#### QUESTIONS ON THE MATERIAL:
(A) Check statements (i), (ii) and (iii) against the forum thread on health and safety. For each, answer yes or no depending on whether it agrees with the thread, and quote the deciding words exactly.
(i) Three questions are posed in each edition.
(ii) The responses are printed together with the names of those who sent them.
(iii) The new role announced by WorkSafe NZ is focused on health & safety innovation.
(B) According to the forum thread on health and safety, how much did a council spend on painted multi-colour zebra crossing lines? Give the amount only.
(C) From the forum thread on health and safety, list the names of all posters that stand at the head of a post, giving each name once and in order of first appearance.
--- TEXT SEGMENT Enclosed Below ---
• Peter Bateman
    272
    In each edition we pose three questions arising from material in that edition. We print an edited selection of responses in the next edition (no names). FYI, here are the questions from the Sept/Oct edition.

    Q: Wellington City Council’s strategy places staff health and wellbeing at the centre of everything it does. Is this the way forward for organisations wishing to replace a compliance approach to H&S with an approached based on care? Why, or why not?

    Q: WorkSafe NZ has announced the creation of a new role focused on health & safety innovation. How could the regulator make best use of this new role?

    Q: Peta Miller and Rebecca Michalak say that, rather than trying to boost mental 'resilience' in individuals, the primary effort should go into designing psychosocially healthy work environments. Do you agree? Why, or why not?

    If you wish to respond anonymously to any of these you can do so here (and go in the draw for a prize).

    Or of course you can respond in public in this forum!
  • Andrew
    405
    1) I would have thought providing maximum value to ratepayers by focusing solely on core functions would be centre of every thing a council does. (it does know a thing only has one centre?)
    2) isn't an Innovative Government role an oxymoron? Especially from a department founded on a copy/paste of Australian law?
    3) nodded off part way through the question
  • Andrew
    405
    PS Peter - could you use another example other than the Wellington City Council. Who can take a council who spends $22,500 on painted multi-colour zebra crossing lines seriously?
  • Sarah Bond
    62
    Q: Peta Miller and Rebecca Michalak say that, rather than trying to boost mental 'resilience' in individuals, the primary effort should go into designing psychosocially healthy work environments. Do you agree? Why, or why not?

    I agree, at the HASANZ conference Geoff McDonald stated his distaste in regards to ‘reliance’ and it’s almost combative/victim/persecutor themes.
--- End of Enclosed TEXT SEGMENT ---
--- GIVEN RECORDS Enclosed Below ---
DFT results

r²SCAN+U gives Ba2F11Mn2Rb in I4/mmm a DOS effective mass md* of the conduction band of 7.1 m_e, an effective density of states in the conduction band at 300 K of 4.7e+20 cm^-3, an energy of the next same-spin conduction band above the lowest conduction band of 0.00 eV, a mh* of 20 m_e, a valence band DOS mass of 11 m_e and an effective valence band density of states (300 K) of 8.8e+20 cm^-3.
r²SCAN+rVV10 gives C15H17N3O in P-1 a DOS effective mass md* of the conduction band of 5.5 m_e, an effective density of states in the conduction band at 300 K of 3.2e+20 cm^-3, an energy separation to the next conduction band of 0.13 eV, a mh* of 6.8 m_e, a valence band DOS mass of 4.7 m_e and an effective valence band density of states (300 K) of 2.5e+20 cm^-3.
r²SCAN+U predicts that CrIn3O6 in P21/c has a DOS effective mass md* of the conduction band of 0.27 m_e, an effective density of states in the conduction band at 300 K of 3.4e+18 cm^-3, an energy of the next same-spin conduction band above the lowest conduction band of 1.72 eV, a mh* of 5.0 m_e, a valence band DOS mass of 4.7 m_e and an effective valence band density of states (300 K) of 2.6e+20 cm^-3.
r²SCAN+rVV10 predicts that C7H4FeN2O6 in Pna21 has a DOS effective mass md* of the conduction band of 19 m_e, an effective density of states in the conduction band at 300 K of 2e+21 cm^-3, an energy of the next same-spin conduction band above the lowest conduction band of 0.00 eV, a valence band DOS mass of 25 m_e, an effective valence band density of states (300 K) of 3.1e+21 cm^-3 and a VB1–VB2 splitting in the spin channel of the VBM of 0.00 eV.
r²SCAN+rVV10 gives NSbSr3 in P63/mmc a DOS effective mass md* of the conduction band of 0.98 m_e, an effective density of states in the conduction band at 300 K of 2.4e+19 cm^-3, an energy separation to the next conduction band of 0.22 eV, a mh* of 0.29 m_e, a valence band DOS mass of 0.33 m_e and an effective valence band density of states (300 K) of 4.8e+18 cm^-3.
r²SCAN+U+rVV10 gives CsFe2I8Na in P-3 a DOS effective mass md* of the conduction band of 13 m_e, an effective density of states in the conduction band at 300 K of 1.1e+21 cm^-3, an energy of the next same-spin conduction band above the lowest conduction band of 0.00 eV, a mh* of 4.2 m_e, a valence band DOS mass of 5.1 m_e and an effective valence band density of states (300 K) of 2.9e+20 cm^-3.
r²SCAN+rVV10 gives FI2La in P63/mmc a DOS effective mass md* of the conduction band of 1.5 m_e, an effective density of states in the conduction band at 300 K of 4.5e+19 cm^-3, an energy separation to the next conduction band of 0.00 eV, a mh* of 1.7 m_e, a valence band DOS mass of 2.7 m_e and an effective valence band density of states (300 K) of 1.1e+20 cm^-3.
DFT (r2SCAN) predicts that RbAuO2 in Cmcm has a DOS effective mass md* of the conduction band of 2.9 m_e, an effective density of states in the conduction band at 300 K of 1.2e+20 cm^-3, an energy separation to the next conduction band of 0.00 eV, a mh* of 2.5 m_e, a valence band DOS mass of 7.7 m_e and an effective valence band density of states (300 K) of 5.4e+20 cm^-3.
r²SCAN+U gives CsMo3O9 in C2/m a DOS effective mass md* of the conduction band of 7.4 m_e, an effective density of states in the conduction band at 300 K of 5e+20 cm^-3, an energy of the next same-spin conduction band above the lowest conduction band of 0.64 eV, a mh* of 1.1 m_e, a valence band DOS mass of 3.3 m_e and an effective valence band density of states (300 K) of 1.5e+20 cm^-3.
DFT (r2SCAN) predicts that CuMgAuO4 in Imma has a DOS effective mass md* of the conduction band of 5.7 m_e, an effective density of states in the conduction band at 300 K of 3.4e+20 cm^-3, an energy separation to the next conduction band of 0.00 eV, a mh* of 2.2 m_e, a valence band DOS mass of 4.9 m_e and an effective valence band density of states (300 K) of 2.7e+20 cm^-3.
DFT (r2SCAN) predicts that Ba3O7Zr2 in I4/mmm has a DOS effective mass md* of the conduction band of 1.1 m_e, an effective density of states in the conduction band at 300 K of 3e+19 cm^-3, an energy separation to the next conduction band of 0.14 eV, a mh* of 3.7 m_e, a valence band DOS mass of 7.0 m_e and an effective valence band density of states (300 K) of 4.6e+20 cm^-3.
r²SCAN+rVV10 predicts that Ag2CdS4Sn in Pmn21 has a DOS effective mass md* of the conduction band of 0.14 m_e, an effective density of states in the conduction band at 300 K of 1.3e+18 cm^-3, an energy separation to the next conduction band of 1.08 eV, a mh* of 0.79 m_e, a valence band DOS mass of 1.2 m_e and an effective valence band density of states (300 K) of 3.1e+19 cm^-3.
r²SCAN+rVV10 gives CsDyS4Si in P212121 a DOS effective mass md* of the conduction band of 2.9 m_e, an effective density of states in the conduction band at 300 K of 1.3e+20 cm^-3, an energy separation to the next conduction band of 0.00 eV, a mh* of 2.2 m_e, a valence band DOS mass of 4.8 m_e and an effective valence band density of states (300 K) of 2.6e+20 cm^-3.
DFT (r2SCAN) gives CuLaO2 in P63/mmc a DOS effective mass md* of the conduction band of 2.5 m_e, an effective density of states in the conduction band at 300 K of 1e+20 cm^-3, an energy separation to the next conduction band of 0.28 eV, a mh* of 3.7 m_e, a valence band DOS mass of 16 m_e and an effective valence band density of states (300 K) of 1.7e+21 cm^-3.
DFT (r2SCAN) gives ReSTe in F-43m a DOS effective mass md* of the conduction band of 0.81 m_e, an effective density of states in the conduction band at 300 K of 1.8e+19 cm^-3, an energy separation to the next conduction band of 0.23 eV, a mh* of 0.41 m_e, a valence band DOS mass of 0.83 m_e and an effective valence band density of states (300 K) of 1.9e+19 cm^-3.
r²SCAN+U gives F11Li6OV2 in P1 a DOS effective mass md* of the conduction band of 20 m_e, an effective density of states in the conduction band at 300 K of 2.2e+21 cm^-3, an energy of the next same-spin conduction band above the lowest conduction band of 0.11 eV, a ΔE from CBM to opposite-spin CBM of 0.97 eV, a valence band DOS mass of 19 m_e and an effective valence band density of states (300 K) of 2.1e+21 cm^-3.
r²SCAN+U predicts that CoEr2O14S2Te2 in P-1 has a DOS effective mass md* of the conduction band of 13 m_e, an effective density of states in the conduction band at 300 K of 1.2e+21 cm^-3, an energy of the next same-spin conduction band above the lowest conduction band of 0.34 eV, a ΔE from CBM to opposite-spin CBM of 0.38 eV, a mh* of 11 m_e and a valence band DOS mass of 8.3 m_e.
r²SCAN+U gives La5MnOs3O16 in P-1 a DOS effective mass md* of the conduction band of 2.8 m_e, an effective density of states in the conduction band at 300 K of 1.2e+20 cm^-3, an energy of the next same-spin conduction band above the lowest conduction band of 0.01 eV, a mh* of 9.0 m_e, a valence band DOS mass of 6.6 m_e and an effective valence band density of states (300 K) of 4.3e+20 cm^-3.
DFT (r2SCAN) predicts that CuHfLiSe3 in P21/m has a DOS effective mass md* of the conduction band of 0.87 m_e, an effective density of states in the conduction band at 300 K of 2e+19 cm^-3, an energy separation to the next conduction band of 0.32 eV, a mh* of 0.82 m_e, a valence band DOS mass of 1.9 m_e and an effective valence band density of states (300 K) of 6.8e+19 cm^-3.
r²SCAN+U gives CaFeLa2O6 in C2/m a DOS effective mass md* of the conduction band of 5.6 m_e, an effective density of states in the conduction band at 300 K of 3.4e+20 cm^-3, an energy of the next same-spin conduction band above the lowest conduction band of 1.07 eV, a mh* of 2.4 m_e, a valence band DOS mass of 4.2 m_e and an effective valence band density of states (300 K) of 2.2e+20 cm^-3.
DFT (r2SCAN) predicts that ClCs3F6 in Immm has a DOS effective mass md* of the conduction band of 10 m_e, an effective density of states in the conduction band at 300 K of 7.9e+20 cm^-3, an energy separation to the next conduction band of 0.04 eV, a mh* of 16 m_e, a valence band DOS mass of 18 m_e and an effective valence band density of states (300 K) of 1.9e+21 cm^-3.
r²SCAN+rVV10 predicts that Fr5H3Br2 in C2/m has a DOS effective mass md* of the conduction band of 0.99 m_e, an effective density of states in the conduction band at 300 K of 2.5e+19 cm^-3, an energy separation to the next conduction band of 0.26 eV, a mh* of 4.5 m_e, a valence band DOS mass of 5.7 m_e and an effective valence band density of states (300 K) of 3.4e+20 cm^-3.
r²SCAN+rVV10 predicts that BaCeSe4Tl2 in P2/m has a DOS effective mass md* of the conduction band of 12 m_e, an effective density of states in the conduction band at 300 K of 1e+21 cm^-3, an energy separation to the next conduction band of 0.01 eV, a mh* of 0.71 m_e, a valence band DOS mass of 0.78 m_e and an effective valence band density of states (300 K) of 1.7e+19 cm^-3.
r²SCAN+U+rVV10 predicts that Fr3Mn2Br7 in I4/mmm has a DOS effective mass md* of the conduction band of 0.40 m_e, an effective density of states in the conduction band at 300 K of 6.3e+18 cm^-3, an energy of the next same-spin conduction band above the lowest conduction band of 0.19 eV, a mh* of 3.6 m_e, a valence band DOS mass of 6.9 m_e and an effective valence band density of states (300 K) of 4.5e+20 cm^-3.
DFT (r2SCAN) predicts that cadmium orthogermanate (Cd2GeO4) in Fddd has a DOS effective mass md* of the conduction band of 0.24 m_e, an effective density of states in the conduction band at 300 K of 3e+18 cm^-3, an energy separation to the next conduction band of 4.30 eV, a mh* of 3.2 m_e, a valence band DOS mass of 8.5 m_e and an effective valence band density of states (300 K) of 6.2e+20 cm^-3.
r²SCAN+rVV10 predicts that Cl3ILa4O4 in P4mm has a DOS effective mass md* of the conduction band of 1.1 m_e, an effective density of states in the conduction band at 300 K of 2.9e+19 cm^-3, an energy separation to the next conduction band of 0.33 eV, a mh* of 1.4 m_e, a valence band DOS mass of 3.9 m_e and an effective valence band density of states (300 K) of 1.9e+20 cm^-3.
r²SCAN+rVV10 predicts that Fr2NaYbCl6 in Fm-3m has a DOS effective mass md* of the conduction band of 15 m_e, an effective density of states in the conduction band at 300 K of 1.5e+21 cm^-3, a mh* of 4.6 m_e, a valence band DOS mass of 7.1 m_e, an effective valence band density of states (300 K) of 4.8e+20 cm^-3 and a VB1–VB2 splitting in the spin channel of the VBM of 0.00 eV.
DFT (r2SCAN) gives ZrS2 in C2/m a DOS effective mass md* of the conduction band of 1.8 m_e, an effective density of states in the conduction band at 300 K of 6.2e+19 cm^-3, an energy separation to the next conduction band of 0.03 eV, a mh* of 0.90 m_e, a valence band DOS mass of 1.3 m_e and an effective valence band density of states (300 K) of 3.9e+19 cm^-3.
DFT (r2SCAN) gives LiSn2F5 in Cc a DOS effective mass md* of the conduction band of 1.2 m_e, an effective density of states in the conduction band at 300 K of 3.3e+19 cm^-3, an energy separation to the next conduction band of 0.36 eV, a mh* of 2.0 m_e, a valence band DOS mass of 3.8 m_e and an effective valence band density of states (300 K) of 1.9e+20 cm^-3.
r²SCAN+rVV10 gives Cs2CuI6Pu in C2/m a DOS effective mass md* of the conduction band of 12 m_e, an effective density of states in the conduction band at 300 K of 1e+21 cm^-3, an energy of the next same-spin conduction band above the lowest conduction band of 0.00 eV, a mh* of 13 m_e, a valence band DOS mass of 6.5 m_e and an effective valence band density of states (300 K) of 4.1e+20 cm^-3.
DFT (r2SCAN) predicts that C2KRb in Pnma has a DOS effective mass md* of the conduction band of 3.4 m_e, an effective density of states in the conduction band at 300 K of 1.6e+20 cm^-3, an energy separation to the next conduction band of 0.00 eV, a mh* of 3.9 m_e, a valence band DOS mass of 7.6 m_e and an effective valence band density of states (300 K) of 5.3e+20 cm^-3.
DFT (r2SCAN) gives BiHI3KO10 in P-1 a DOS effective mass md* of the conduction band of 4.3 m_e, an effective density of states in the conduction band at 300 K of 2.3e+20 cm^-3, an energy separation to the next conduction band of 0.04 eV, a mh* of 2.6 m_e, a valence band DOS mass of 3.6 m_e and an effective valence band density of states (300 K) of 1.7e+20 cm^-3.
--- End of Enclosed GIVEN RECORDS ---
#### SOLVED TASKS:
(A)
(i) Yes: "In each edition we pose three questions arising from material in that edition."
(ii) No: "We print an edited selection of responses in the next edition (no names)."
(iii) Yes: "WorkSafe NZ has announced the creation of a new role focused on health & safety innovation."

(B) $22,500

(C)
Peter Bateman
Andrew
Sarah Bond